# Infinite Set is Equivalent to Proper Subset

## Theorem

A set is infinite if and only if it is equivalent to one of its proper subsets.

## Proof 1

Let $T$ be an infinite set.

By Infinite Set has Countably Infinite Subset, it is possible to construct a countably infinite subset of $T$.

Let $S = \set {a_1, a_2, a_3, \ldots}$ be such a countably infinite subset of $T$.

Create a Partition of $S$ into:

$S_1 = \set {a_1, a_3, a_5, \ldots}, S_2 = \set {a_2, a_4, a_6, \ldots}$

Let a bijection be established between $S$ and $S_1$, by letting $a_n \leftrightarrow a_{2 n - 1}$.

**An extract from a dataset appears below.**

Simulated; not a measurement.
{"formula": "C30H34", "space_group": "P-1", "property": "refractive index and optical absorption", "method": {"name": "r²SCAN+rVV10 by independent particles, moved to HSE06's gap, without excitons, local fields, phonons or spin–orbit coupling", "program": "dft", "known_error": "In our tests on three crystals of molecules or rare-gas atoms the refractive index was 6 to 9% too high, partly because their relaxed cells are denser than the measured ones."}, "notes": ["Local fields, which are strong in a molecule or a molecular ion, would lower the index most along its bonds, and can halve the birefringence.", "The onsets rest on HSE06's gap, which is too narrow in such crystals, and leave out excitons, which lower a real edge and so take back much of that error, or reverse it. In our two tests, that gap lay 0.3 and 0.4 eV above the measured edge of absorption."], "caution": "The crystal's structure or ground state is in some doubt; see the notes after the results.", "values": {"refractive_index_at_long_wavelengths": 1.89, "electronic_permittivity": 3.58, "refractive_index_at_589_nm": 2.26, "refractive_index_at_589_nm_by_polarisation": {"at 17° from a": 1.58, "at 35° from b": 2.08, "at 51° from c": 2.93}, "birefringence_at_long_wavelengths": 0.561, "birefringence_at_589_nm": 1.345, "abbe_number": null, "onset_of_direct_absorption_at_1_per_μm_eV": 2.25, "onset_above_band_gap_eV": 0.03, "onset_of_direct_absorption_at_10_per_μm_eV": 2.28, "direct_absorption_at_589_nm_per_μm": 0, "efficiency_of_an_ideal_solar_cell_0.5_μm_thick_by_direct_absorption_percent": 10.1}, "structure": {"cell": {"a": 7.402, "b": 9.107, "c": 9.128, "alpha": 108.46, "beta": 107.4, "gamma": 94.6}, "sites": [["C", "2i", 0.0005, 0.471, 0.1439], ["C", "2i", -0.0017, 0.4376, 0.2849], ["C", "2i", 0.0649, 0.7121, 0.7263], ["C", "2i", 0.0642, 0.6563, 0.012], ["C", "2i", 0.0645, 0.6262, 0.155], ["C", "2i", 0.1275, 0.8378, 0.8796], ["C", "2i", 0.127, 0.8105, 0.0185], ["C", "2i", 0.129, 0.7519, 0.3084], ["C", "2i", 0.1857, 0.8625, 0.438], ["C", "2i", 0.2555, 0.0017, 0.5866], ["C", "2i", 0.3214, 0.149, 0.5547], ["C", "2i", 0.3941, 0.2945, 0.7109], ["C", "2i", 0.4309, 0.2612, 0.1993], ["C", "2i", 0.4534, 0.443, 0.6804], ["C", "2i", 0.4816, 0.4094, 0.1651], ["H", "2i", 0.0484, 0.5344, 0.4022], ["H", "2i", 0.0673, 0.7349, 0.6172], ["H", "2i", 0.1411, 0.023, 0.6402], ["H", "2i", 0.1751, 0.9564, 0.8871], ["H", "2i", 0.1748, 0.9067, 0.1364], ["H", "2i", 0.2007, 0.1679, 0.4629], ["H", "2i", 0.281, 0.3114, 0.7662], ["H", "2i", 0.3036, 0.2633, 0.2367], ["H", "2i", 0.3312, 0.4594, 0.5872], ["H", "2i", 0.3751, 0.9819, 0.6794], ["H", "2i", 0.3574, 0.4235, 0.0722], ["H", "2i", 0.4027, 0.1545, 0.0916], ["H", "2i", 0.4349, 0.1284, 0.5009], ["H", "2i", 0.4032, 0.6028, 0.8879], ["H", "2i", 0.4313, 0.5722, 0.3725], ["H", "2i", 0.4498, 0.7477, 0.7006], ["H", "2i", 0.5168, 0.2752, 0.8011]], "relaxed_in": "r²SCAN+rVV10", "starting_structure": "a measured one from the Crystallography Open Database"}, "ground_state": {"method": "r²SCAN+rVV10", "program": "dft", "energy_above_hull_meV_per_atom": 145, "magnetic_order": "none"}, "notes_on_the_results": {"notes": ["Every transition is moved up by 0.52 eV, which makes the least direct gap 2.25 eV, as in HSE06. The band gap in HSE06 is 2.22 eV, and without phonons nothing is absorbed between the two.", "The transition across r²SCAN+rVV10's least direct gap, at Γ, is allowed: its Kane energy 2|p|²/m is 1.02 eV, as a mean over polarisations.", "Some polarisation reaches 1 per μm at 2.25 eV, and each has done so by 5.25 eV. But they don't all reach it at once until 5.41 eV.", "Up to 9 eV, the mean ε₂, smoothed by 0.1 eV, has 5 peaks, of which the lowest in energy and the most prominent are 3.9 at 2.4 eV, 7.8 at 4.0 eV, 3.0 at 6.1 eV and 3.5 at 7.4 eV.", "The mean index doesn't rise from 656 nm to 486, where it is 2.09 and 1.66, so it has no Abbe number.", "Sunlight (AM1.5G) offers 10.3 mA/cm² above the band gap of 2.22 eV, of which a film 500 nm thick on a mirror, with no reflection at its front, absorbs 5.8. With only the radiative loss of a perfect absorber with that gap, a film's efficiency would be 10.1%.", "The remaining notes are on the crystal's structure and ground state.", "Its volume ends 8% smaller than in the measured structure from which it began. The calculation leaves out thermal and zero-point expansion.", "In our tests on crystals of molecules, so narrow a gap in r²SCAN+rVV10 was typically 25 to 40% narrower than HSE06's, which may itself be too narrow."]}, "run_times": {"this_property": ["HSE06 single point with band energies (64 atoms, 3×3×3 k-mesh, bands at 10 k-points): 46 s on 32 vCPUs (Intel Xeon).", "r²SCAN+rVV10 single point with independent-particle optics (64 atoms, 36 k-points, 219 bands, k·p interpolation between the k-points): 53 s on 16 vCPUs (Intel Xeon).", "r²SCAN+rVV10 single point with independent-particle optics (64 atoms, 36 k-points, 1 k-point for the optics, 81 empty bands): 38 s on 16 vCPUs (Intel Xeon).", "Together these used 49 vCPU-minutes."]}}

This is extended to a bijection between $S \cup \paren {T \setminus S} = T$ and $S_1 \cup \paren {T \setminus S} = T \setminus S_2$ by assigning each element in $T \setminus S$ to itself.

So a bijection has been demonstrated between $T$ and one of its proper subsets $T \setminus S_2$.

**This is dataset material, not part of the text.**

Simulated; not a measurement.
{"formula": "LaPdSbO6", "space_group": "P-31c", "property": "Seebeck coefficient against doping and temperature", "of": {"carriers": "electrons"}, "method": {"name": "Boltzmann equation at a constant relaxation time, on HSE06's bands with spin–orbit coupling, as our own script fitted them to its levels and r²SCAN's", "program": "The DFT code and BoltzTraP2 26.3.1", "known_error": "In our only tests with gaps over 1 eV in r²SCAN, on three oxides and TiCoSb, whose gaps reach 2.2 eV, it fell short of all 14 measured coefficients, typically by a third."}, "notes": ["BoltzTraP2 interpolated the bands from 39 k-points that symmetry leaves distinct, and misses further points near the edges by about 4 meV.", "Each mass is that of one parabolic band with as many electrons and the same conductivity or Seebeck coefficient.", "The values without an axis are for grains of all orientations side by side.", "While one sign of carrier conducts, the coefficient depends on how the relaxation time changes with energy, and not on its length. The second set of values has scattering in proportion to the density of states, which in doped crystals missed measurements by more, nearly always falling short, and sometimes had the wrong sign.", "Doping only moves the Fermi level in the static crystal's bands, which is crude at 10²¹ per cm³. Phonon drag and polarons are left out, and whether the crystal can be so doped or so heated isn't calculated.", "The remaining notes are on the crystal's structure and ground state.", "In our tests on compounds of Rh, Ir, Pd, Pt or Au with oxygen or a halogen, the gap in r²SCAN was typically 30 to 50% narrower than HSE06's, which may itself be too wide."], "caution": "Some of these results are doubtful; see the notes after them.", "structure": {"cell": {"a": 5.232, "c": 10.473}, "sites": [["La", "2b", 0, 0, 0], ["Pd", "2c", "1/3", "2/3", 0.25], ["Sb", "2d", "2/3", "1/3", 0.25], ["O", "12i", 0.0012, 0.3673, 0.6446]], "relaxed_in": "r²SCAN", "starting_structure": "a guess, made by putting other elements into another crystal's structure, and relaxing or resizing it with learned potentials"}, "values": {"net_doping_per_cm3": [1e+18, 1e+19, 1e+20, 1e+21], "seebeck_coefficient_microvolt_per_K": {"300 K": [-721, -523, -325, -133], "600 K": [-776, -578, -379, -180], "900 K": [-802, -604, -405, -205]}, "seebeck_coefficient_with_scattering_by_density_of_states_microvolt_per_K": {"300 K": [-696, -498, -303, -120], "600 K": [-755, -557, -359, -159], "900 K": [-782, -583, -385, -184]}, "seebeck_coefficient_by_axis_microvolt_per_K": {"a": {"300 K": [-730, -532, -334, -143], "600 K": [-783, -584, -386, -185], "900 K": [-805, -607, -408, -207]}, "c": {"300 K": [-697, -499, -300, -100], "600 K": [-751, -552, -354, -156], "900 K": [-788, -590, -392, -195]}}, "conductivity_over_relaxation_time_1e18_per_ohm_m_s": {"300 K": [0.011, 0.11, 1.1, 10], "600 K": [0.0093, 0.093, 0.92, 8.7], "900 K": [0.0075, 0.075, 0.74, 6.9]}, "conductivity_over_relaxation_time_by_axis_1e18_per_ohm_m_s": {"a": {"300 K": [0.012, 0.12, 1.2, 12], "600 K": [0.011, 0.11, 1.1, 11], "900 K": [0.0091, 0.091, 0.9, 8.5]}, "c": {"300 K": [0.0086, 0.086, 0.84, 6.9], "600 K": [0.0058, 0.058, 0.57, 4.9], "900 K": [0.0043, 0.043, 0.42, 3.8]}}, "fermi_level_above_the_conduction_band_bottom_eV": {"300 K": [-0.16, -0.1, -0.04, 0.04], "600 K": [-0.37, -0.25, -0.13, 0.01], "900 K": [-0.59, -0.41, -0.23, -0.04]}, "conductivity_mass_in_electron_masses": {"300 K": [2.6, 2.6, 2.6, 2.7], "600 K": [3.0, 3.0, 3.1, 3.3], "900 K": [3.8, 3.8, 3.8, 4.1]}, "seebeck_mass_in_electron_masses": {"300 K": [5.8, 5.8, 5.8, 5.2], "600 K": [4.5, 4.5, 4.4, 4.0], "900 K": [3.6, 3.6, 3.6, 3.3]}, "highest_power_factor_over_relaxation_time_1e10_W_per_m_K2_s": {"300 K": 19, "600 K": 28, "900 K": 29}, "doping_at_that_power_factor_per_cm3": {"300 K": 6e+20, "600 K": 9e+20, "900 K": 1e+21}, "seebeck_coefficient_at_that_power_factor_microvolt_per_K": {"300 K": -170, "600 K": -186, "900 K": -205}, "gap_of_these_bands_eV": 3.59}, "ground_state": {"method": "r²SCAN", "program": "dft", "energy_above_hull_meV_per_atom": 0, "magnetic_order": "none"}, "notes_on_the_results": {"notes": ["The bands are r²SCAN's, corrected by a fit to HSE06's own levels at 34 k-points. Near the edges the fit misses a point that is left out of it by about 4 meV, on average.", "The bands have a gap of 3.59 eV, against a gap of 2.27 eV in r²SCAN with spin–orbit coupling. HSE06 places f bands only roughly, so these results would be unreliable if the narrow f bands of La lay near a band edge, which this calculation doesn't tell.", "Within 0.3 eV of their bottom, the conduction bands have minima at a point near k = (0.25, 0.24, 0.39) (6 valleys) and at a point near k = (0.67, −0.33, 0.11) (2 valleys, 0.08 eV higher). Here k is in the reciprocal axes of the conventional cell. Valleys with a barrier of under 15 meV between them count as one.", "The highest power factor is sought among the dopings of 10¹⁷ to 10²¹ per cm³ that give the coefficient the carriers' own sign, and leave the Fermi level within 0.5 eV of the gap. At 900 K it is still rising at one of those limits."]}, "run_times": {"this_property": ["r²SCAN+SOC single point with band energies, 4 runs (18 atoms, 48 k-points): from 15 s (bands at 24 k-points) to 19 s (bands at 19 k-points) on 16 vCPUs, summing to 68 s.", "Gaussian-process model of a hybrid's correction to the bands, 3 runs: 1 s each on 4 vCPUs (Intel Xeon), summing to 3 s.", "HSE06+SOC single point with band energies, 3 runs (18 atoms, 32 k-points, light settings): from 80 s to 2.1 min (both of those: bands at 9 k-points) on 32 vCPUs (AMD EPYC), summing to 4.8 min.", "BoltzTraP2, band interpolation and Boltzmann transport (18 atoms, 18 bands, 39 irreducible k-points): 5 s on 4 vCPUs (Intel Xeon).", "BoltzTraP2, band interpolation and search for valleys (18 atoms, 18 bands, 39 irreducible k-points): 2 s on 4 vCPUs (Intel Xeon).", "Together these used 2.8 vCPU-hours."]}}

That is, if $T$ is infinite, it is equivalent to one of its proper subsets.

Now, let $T_0 \subsetneq T$ be a proper subset of $T$, and $f: T \to T_0$ be a bijection.

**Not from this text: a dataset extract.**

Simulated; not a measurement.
{"material": "amorphous SiO₂/largely crystalline HfO₂ with an oxide layer of 75% Rb and 25% U", "family": "dipole layers between amorphous silica and largely crystalline hafnia", "design": {"dopant": "Rb", "codopant": "U", "share": 25}, "added_cations_1e14_per_cm2": {"Rb": 5.44, "U": 1.81}, "method": "Learned potentials made this structure. NEP89 quenched the two films, and PET-MAD relaxed them, and then, with every mass set to 25 u, melted the middle of the stack at 5000 K, held it at 3200 K for 4.5 ps, cooled it to 1400 K in 9 ps and then to 100 K, and relaxed it. r²SCAN at 500 eV (PAW, Γ point, dipole correction) then relaxed it for up to 12 steps, towards 0.12 eV/Å. Atoms tagged 0 stayed where the potentials put them, and those tagged 2 moved as one body. The undoped stacks' and crystalline oxides' values were calculated beforehand in the DFT code, with the same PAW files. A threshold shift is the vacuum step of a blank, which is the same stack with a layer of HfO₂, less this stack's.", "check_against_measurements": "This method missed its check: for six elements, differences between mean shifts were 0.32 V off, where 0.25 was allowed and predicting no change gives 0.44. That supports a large change's direction, and not its size. The other quantities are unchecked. No measured shift was compared for Rb. No measured shift was compared for U.", "limits": "There is no silicon channel, gate metal or fixed charge, and the layer was put at the interface by hand. The potentials have no explicit long-range electrostatics. PET-MAD's energies favour large dipoles more than r²SCAN's do, so it probably exaggerates differences between layers. The slab's free faces can set its gap. The melt's height is fixed by an assumed volume for each oxide, which the added thickness mostly repeats.", "note": "This is one small glass. Its step scatters from glass to glass by 0.6 to 1.2 V, depending on the layer, so only the mean of many is a prediction. A state's shares are as the DFT code divides it among the atoms, and another division would give other shares.", "zero_of_the_shifts": "The blank only adds HfO₂ to HfO₂, which should shift nothing, yet its vacuum step lies 0.26 ± 0.05 V from that of the stack with no layer, for an unknown cause. So the zero of these shifts is unsure by about that much, and those from the blank were mostly more negative than the measured ones.", "threshold_shift_of_all_cells_V": {"mean": -1.321, "standard_error": 0.109, "cells": 113, "mean_from_the_stack_with_no_layer": -1.048}, "r2SCAN": {"vacuum_step_hafnia_less_silica_eV": 0.667, "slab_gap_eV": 1.162, "highest_filled_state_shares": {"O": 0.95, "Si": 0.0, "Hf": 0.05, "Rb": 0.0, "U": 0.0}, "lowest_empty_state_shares": {"O": 0.14, "Si": 0.0, "Hf": 0.01, "Rb": 0.0, "U": 0.85}, "threshold_shift_V": -2.006, "largest_force_left_eV_per_angstrom": 0.1, "dopants": {"Rb": {"effective_coordination_number": 6.05, "oxygen_bond_angstrom": 2.947, "share_of_its_oxygens_on_Si": 0.66, "share_of_its_oxygens_on_Hf": 0.4}, "U": {"effective_coordination_number": 5.19, "oxygen_bond_angstrom": 2.058, "share_of_its_oxygens_on_Si": 0.31, "share_of_its_oxygens_on_Hf": 0.62}}, "Si_O_Si_bridges": 44, "oxygens_on_one_Si": 8, "O_O_bonds": 0}, "structure_from_the_learned_potentials": {"cell_angstrom": [10.5, 10.5, 30.0], "elements": "O Si O O O O Si O O O Si O O O Si O O Si O Si O Si O O O Si O Si Si O Si Si O O O O Si O O O O O Si O O O O O Si Si Si Si O O O O O O O O Si O O Si Si Si O O Si O Si O Hf O O O Hf Hf Hf O O O Hf Hf O O O Hf Hf O O Hf O O O O Hf O O Hf Hf Hf O O O O O O Hf O Hf O O O O O Hf O Hf Hf O Hf O Hf O O O O O O Hf O Hf O O O O O Hf Hf O O O O Rb O O O O O Rb U Rb Rb Rb O O Rb O U O", "tags": "10101111011001011011101010001011110111000010000100101010010000010110110022222221112212211212111112211222112221112121212121212121221122121211121111111111111111111", "positions_angstrom": [[8.017, 2.754, 10.698], [9.276, 6.598, 8.929], [1.574, 10.489, 10.75], [2.996, 5.014, 5.212], [5.596, 2.936, 11.943], [1.634, 10.12, 14.475], [3.099, 5.783, 13.932], [10.416, 0.618, 12.765], [1.563, 6.036, 6.943], [8.52, 6.341, 10.338], [0.369, 0.978, 11.263], [9.256, 2.443, 7.497], [2.486, 1.594, 8.937], [7.693, 9.638, 13.557], [8.118, 1.306, 7.386], [9.606, 0.718, 10.251], [5.116, 5.27, 10.04], [5.619, 5.34, 8.483], [3.952, 1.006, 11.115], [2.94, 0.446, 9.984], [7.771, 4.585, 12.332], [3.418, 9.474, 7.466], [1.161, 2.148, 14.467], [8.483, 7.932, 8.411], [5.48, 0.598, 13.199], [4.455, 5.193, 5.915], [5.246, 6.572, 5.553], [1.819, 4.564, 6.28], [7.096, 0.427, 12.915], [4.248, 5.209, 7.573], [2.497, 3.029, 14.506], [1.0, 3.898, 10.377], [2.047, 4.488, 13.934], [10.332, 4.784, 11.162], [0.328, 7.123, 8.876], [3.988, 5.524, 12.558], [0.431, 0.692, 14.355], [2.466, 4.561, 10.543], [0.644, 3.569, 8.784], [4.739, 2.2, 7.629], [10.146, 8.079, 6.502], [4.772, 8.794, 6.89], [8.972, 5.552, 11.7], [6.522, 4.073, 7.964], [7.016, 1.912, 6.352], [3.622, 9.763, 9.069], [6.17, 6.789, 8.011], [7.192, 0.304, 11.252], [5.922, 2.996, 6.873], [5.887, 7.631, 6.638], [8.06, 1.211, 10.229], [8.675, 8.676, 6.985], [3.086, 3.163, 15.999], [8.685, 10.321, 7.034], [0.928, 2.487, 11.187], [0.257, 4.085, 6.177], [2.465, 3.141, 6.801], [9.196, 6.568, 12.885], [2.119, 8.528, 7.319], [7.323, 1.287, 8.8], [10.026, 3.853, 7.63], [3.101, 0.407, 6.733], [5.366, 3.873, 5.613], [3.678, 5.678, 10.903], [0.922, 7.451, 7.382], [7.203, 3.108, 12.043], [7.659, 1.993, 13.185], [9.201, 5.213, 8.03], [4.592, 1.728, 12.417], [3.304, 7.149, 10.558], [3.167, 1.871, 7.481], [7.318, 8.254, 6.148], [9.805, 2.408, 23.258], [8.45, 9.412, 24.719], [3.2, 5.908, 24.729], [8.45, 5.907, 24.72], [9.818, 5.907, 23.252], [7.148, 4.155, 24.358], [9.818, 9.409, 23.25], [9.774, 5.786, 21.198], [6.381, 3.734, 19.907], [7.656, 6.514, 20.049], [1.903, 7.657, 24.358], [7.155, 7.658, 24.35], [4.473, 4.305, 18.194], [8.392, 0.672, 22.768], [6.0, 2.41, 24.786], [1.466, 8.164, 18.263], [9.394, 7.606, 20.389], [3.142, 4.15, 22.777], [1.638, 1.448, 20.083], [1.895, 0.66, 24.366], [7.894, 8.9, 16.35], [2.685, 9.34, 19.36], [4.488, 1.009, 18.817], [1.189, 6.404, 16.678], [8.973, 0.54, 20.431], [0.748, 2.408, 24.788], [5.671, 4.155, 22.974], [6.238, 1.863, 18.995], [4.125, 4.158, 20.293], [4.566, 5.908, 23.256], [0.422, 4.155, 22.975], [6.01, 5.913, 24.778], [9.733, 0.706, 15.407], [2.833, 8.503, 16.728], [3.154, 7.66, 22.774], [5.67, 0.662, 22.974], [4.553, 2.409, 23.265], [7.046, 0.791, 20.342], [3.344, 0.564, 20.422], [8.685, 9.465, 19.051], [6.011, 9.406, 24.78], [9.826, 1.316, 18.642], [5.68, 7.66, 22.962], [7.266, 1.181, 17.467], [7.148, 0.661, 24.357], [9.649, 2.518, 20.987], [4.565, 9.41, 23.258], [1.513, 8.341, 15.343], [3.191, 2.411, 24.746], [3.09, 7.697, 20.689], [8.392, 4.149, 22.769], [0.446, 2.852, 19.379], [0.758, 5.911, 24.782], [10.035, 7.134, 18.537], [3.199, 9.411, 24.73], [9.814, 9.425, 21.228], [0.422, 0.662, 22.975], [3.14, 0.672, 22.779], [8.123, 4.68, 20.576], [3.784, 5.678, 15.422], [1.897, 4.155, 24.365], [8.442, 2.41, 24.737], [4.292, 6.0, 21.067], [0.432, 7.659, 22.965], [8.682, 5.809, 15.986], [8.405, 7.66, 22.764], [9.003, 10.396, 17.225], [9.908, 5.514, 17.465], [0.328, 9.276, 17.053], [0.758, 9.405, 24.781], [3.005, 6.611, 18.664], [10.033, 8.224, 14.705], [5.825, 8.27, 10.72], [2.281, 7.168, 13.88], [0.779, 3.961, 17.47], [2.275, 4.067, 19.526], [6.53, 7.047, 14.459], [9.203, 4.266, 18.937], [9.678, 3.836, 14.361], [2.79, 4.984, 17.346], [6.046, 8.506, 18.744], [6.207, 4.419, 15.696], [0.942, 7.942, 11.614], [4.335, 2.351, 21.099], [4.293, 9.316, 21.176], [4.228, 0.307, 16.098], [3.56, 2.316, 13.487], [8.214, 7.709, 14.691], [1.158, 7.608, 20.353]]}, "structure_after_r2SCAN": {"cell_angstrom": [10.5, 10.5, 30.0], "elements": "O Si O O O O Si O O O Si O O O Si O O Si O Si O Si O O O Si O Si Si O Si Si O O O O Si O O O O O Si O O O O O Si Si Si Si O O O O O O O O Si O O Si Si Si O O Si O Si O Hf O O O Hf Hf Hf O O O Hf Hf O O O Hf Hf O O Hf O O O O Hf O O Hf Hf Hf O O O O O O Hf O Hf O O O O O Hf O Hf Hf O Hf O Hf O O O O O O Hf O Hf O O O O O Hf Hf O O O O Rb O O O O O Rb U Rb Rb Rb O O Rb O U O", "tags": "10101111011001011011101010001011110111000010000100101010010000010110110022222221112212211212111112211222112221112121212121212121221122121211121111111111111111111", "positions_angstrom": [[8.291, 2.673, 10.683], [9.276, 6.598, 8.929], [1.685, 10.469, 10.751], [2.996, 5.014, 5.212], [5.843, 2.845, 11.771], [1.928, 10.028, 14.088], [3.364, 5.698, 13.847], [10.494, 0.612, 12.66], [1.563, 6.036, 6.943], [8.564, 6.306, 10.348], [0.451, 0.949, 11.161], [9.256, 2.443, 7.497], [2.486, 1.594, 8.937], [7.867, 9.586, 13.558], [8.118, 1.306, 7.386], [9.752, 0.645, 10.077], [5.18, 5.217, 10.024], [5.619, 5.34, 8.483], [4.099, 1.004, 11.018], [3.011, 0.461, 9.968], [7.965, 4.511, 12.334], [3.418, 9.474, 7.466], [1.488, 2.061, 14.332], [8.483, 7.932, 8.411], [5.666, 0.514, 13.059], [4.455, 5.193, 5.915], [5.246, 6.572, 5.553], [1.819, 4.564, 6.28], [7.3, 0.359, 12.869], [4.248, 5.209, 7.573], [2.806, 2.964, 14.448], [1.072, 3.875, 10.347], [2.292, 4.434, 13.946], [10.463, 4.805, 11.129], [0.328, 7.123, 8.876], [4.18, 5.414, 12.444], [0.743, 0.619, 14.156], [2.558, 4.481, 10.478], [0.644, 3.569, 8.784], [4.739, 2.2, 7.629], [10.146, 8.079, 6.502], [4.772, 8.794, 6.89], [9.104, 5.53, 11.687], [6.522, 4.073, 7.964], [7.016, 1.912, 6.352], [3.622, 9.763, 9.069], [6.17, 6.789, 8.011], [7.425, 0.212, 11.214], [5.922, 2.996, 6.873], [5.887, 7.631, 6.638], [8.205, 1.145, 10.159], [8.675, 8.676, 6.985], [3.517, 3.051, 15.884], [8.685, 10.321, 7.034], [0.979, 2.465, 11.133], [0.257, 4.085, 6.177], [2.465, 3.141, 6.801], [9.372, 6.558, 12.838], [2.119, 8.528, 7.319], [7.323, 1.287, 8.8], [10.026, 3.853, 7.63], [3.101, 0.407, 6.733], [5.366, 3.873, 5.613], [3.745, 5.604, 10.847], [0.922, 7.451, 7.382], [7.428, 3.034, 11.996], [7.825, 1.931, 13.162], [9.201, 5.213, 8.03], [4.814, 1.684, 12.296], [3.35, 7.071, 10.505], [3.167, 1.871, 7.481], [7.318, 8.254, 6.148], [10.71, 2.421, 22.976], [9.355, 9.425, 24.436], [4.104, 5.921, 24.446], [9.355, 5.92, 24.438], [10.723, 5.92, 22.969], [8.053, 4.168, 24.075], [10.723, 9.422, 22.967], [10.564, 5.778, 20.911], [7.049, 3.884, 19.635], [8.368, 6.538, 19.925], [2.808, 7.67, 24.076], [8.06, 7.671, 24.067], [5.093, 4.26, 17.907], [9.296, 0.685, 22.486], [6.905, 2.423, 24.504], [2.148, 8.188, 18.084], [10.11, 7.633, 20.238], [4.047, 4.163, 22.495], [2.497, 1.546, 19.758], [2.8, 0.673, 24.083], [8.356, 8.886, 16.336], [3.369, 9.384, 19.15], [5.301, 0.912, 18.59], [1.781, 6.411, 16.547], [9.721, 0.56, 20.272], [1.652, 2.421, 24.505], [6.576, 4.168, 22.691], [6.943, 1.947, 18.831], [4.886, 4.196, 20.05], [5.47, 5.921, 22.973], [1.327, 4.168, 22.693], [6.915, 5.926, 24.496], [10.105, 0.615, 15.259], [3.368, 8.574, 16.433], [4.059, 7.673, 22.492], [6.574, 0.675, 22.691], [5.458, 2.422, 22.982], [7.83, 1.016, 20.203], [4.142, 0.56, 20.18], [9.242, 9.486, 18.956], [6.916, 9.419, 24.497], [10.573, 1.258, 18.437], [6.585, 7.672, 22.679], [7.985, 1.3, 17.3], [8.053, 0.674, 24.075], [10.494, 2.504, 20.764], [5.47, 9.423, 22.975], [1.928, 8.37, 15.191], [4.096, 2.424, 24.464], [3.877, 7.711, 20.434], [9.297, 4.162, 22.487], [1.161, 2.814, 19.127], [1.663, 5.924, 24.5], [10.678, 7.183, 18.364], [4.104, 9.424, 24.447], [10.706, 9.456, 20.944], [1.326, 0.675, 22.692], [4.045, 0.685, 22.497], [8.846, 4.713, 20.396], [4.211, 5.589, 15.238], [2.802, 4.168, 24.082], [9.347, 2.423, 24.455], [5.114, 6.028, 20.772], [1.337, 7.672, 22.683], [9.154, 5.809, 15.93], [9.31, 7.673, 22.482], [9.562, 10.384, 17.132], [10.488, 5.562, 17.326], [0.893, 9.255, 16.878], [1.662, 9.418, 24.499], [3.746, 6.661, 18.375], [10.405, 8.176, 14.607], [5.795, 8.152, 11.244], [2.592, 7.095, 13.754], [1.38, 3.98, 17.246], [2.964, 4.182, 19.24], [6.895, 7.009, 14.527], [9.854, 4.24, 18.735], [9.88, 3.597, 14.44], [3.34, 4.949, 17.199], [6.711, 8.334, 18.565], [6.66, 4.366, 15.539], [1.078, 7.941, 11.648], [5.178, 2.369, 20.781], [5.126, 9.315, 20.876], [4.853, 0.28, 15.99], [3.844, 2.339, 13.359], [8.585, 7.688, 14.687], [1.947, 7.556, 20.112]]}, "run_times": ["melt and quench of 2 cells with the learned potential PET-MAD, 64 runs (161 atoms): 2,244 to 7,553 s each on 4 vCPUs (AMD EPYC, Intel Xeon).", "r²SCAN relaxation, 122 runs (161 atoms): 326 to 2,683 s each on 16 vCPUs (AMD EPYC, Intel Xeon).", "HSE06 single point, 2 runs (161 atoms): 611 to 837 s each on 16 vCPUs (AMD EPYC)."]}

It follows from No Bijection between Finite Set and Proper Subset that $T$ must be infinite.

$\blacksquare$

## Proof 2

Let $S$ be a set.

Suppose $S$ is finite.

From No Bijection between Finite Set and Proper Subset we have that $S$ can not be equivalent to one of its proper subsets.

Suppose $S$ is infinite.

From Infinite Set has Countably Infinite Subset, we can construct $v: \N \to S$ such that $v$ is an injection.

We now construct the mapping $h: S \to S$ as follows.

$\map h x = \begin {cases} \map v {n + 1} & : \exists n \in \N: x = \map v n \\ x & : x \notin \Img v \end {cases}$

It is clear that $h$ is an injection.

But we have that $\map v 0 \notin \Img h$ and so $\Img h \subsetneq S$.

The result follows from Injection to Image is Bijection.

$\blacksquare$

## Proof 3

Let $X$ be a set which has a proper subset $Y$ such that:

$\card X = \card Y$

where $\card X$ denotes the cardinality of $X$.

Then:

$\exists \alpha \in \complement_X \paren Y$

and

$Y \subsetneqq Y \cup \set \alpha \subseteq X$
$i_Y: Y \to X: \forall y \in Y: i \paren y = y$
$i_{Y \cup \set \alpha}: Y \cup \set \alpha \to X: \forall y \in Y: i \paren y = y$

give:

$\card X = \card Y \le \card Y + \mathbf 1 \le \card X$

from which:

$\card X = \card Y + \mathbf 1 = \card X + \mathbf 1$

So by definition $X$ is infinite.

$\Box$

Now suppose $X$ is infinite.

That is:

$\card X = \card X + \mathbf 1$

Let $\alpha$ be any object such that $\alpha \notin X$.

Then there is a bijection $f: X \cup \set \alpha \to X$.

Let $f_{\restriction X}$ be the restriction of $f$ to $X$.

Then from Injection to Image is Bijection:

$\image {f_{\restriction X} } = X \setminus \set {f \paren \alpha}$

which is a proper subset of $X$ which is equivalent to $X$.

$\blacksquare$

## Examples

### Even Integers

Let $\Z$ be the set of integers.

By Integers are Countably Infinite, $\Z$ is infinite.

Let $E$ be the set of all even integers.

We have that, for example, $3 \in \Z$ but $3 \notin E$

Hence $E$ is a proper subset of $\Z$

Let $f: \Z \to E$ be the mapping defined as:

$\forall x \in \Z: \map f x = 2 x$

Then $f$ is a bijection.

Hence a fortiori $\Z$ and $E$ are equivalent.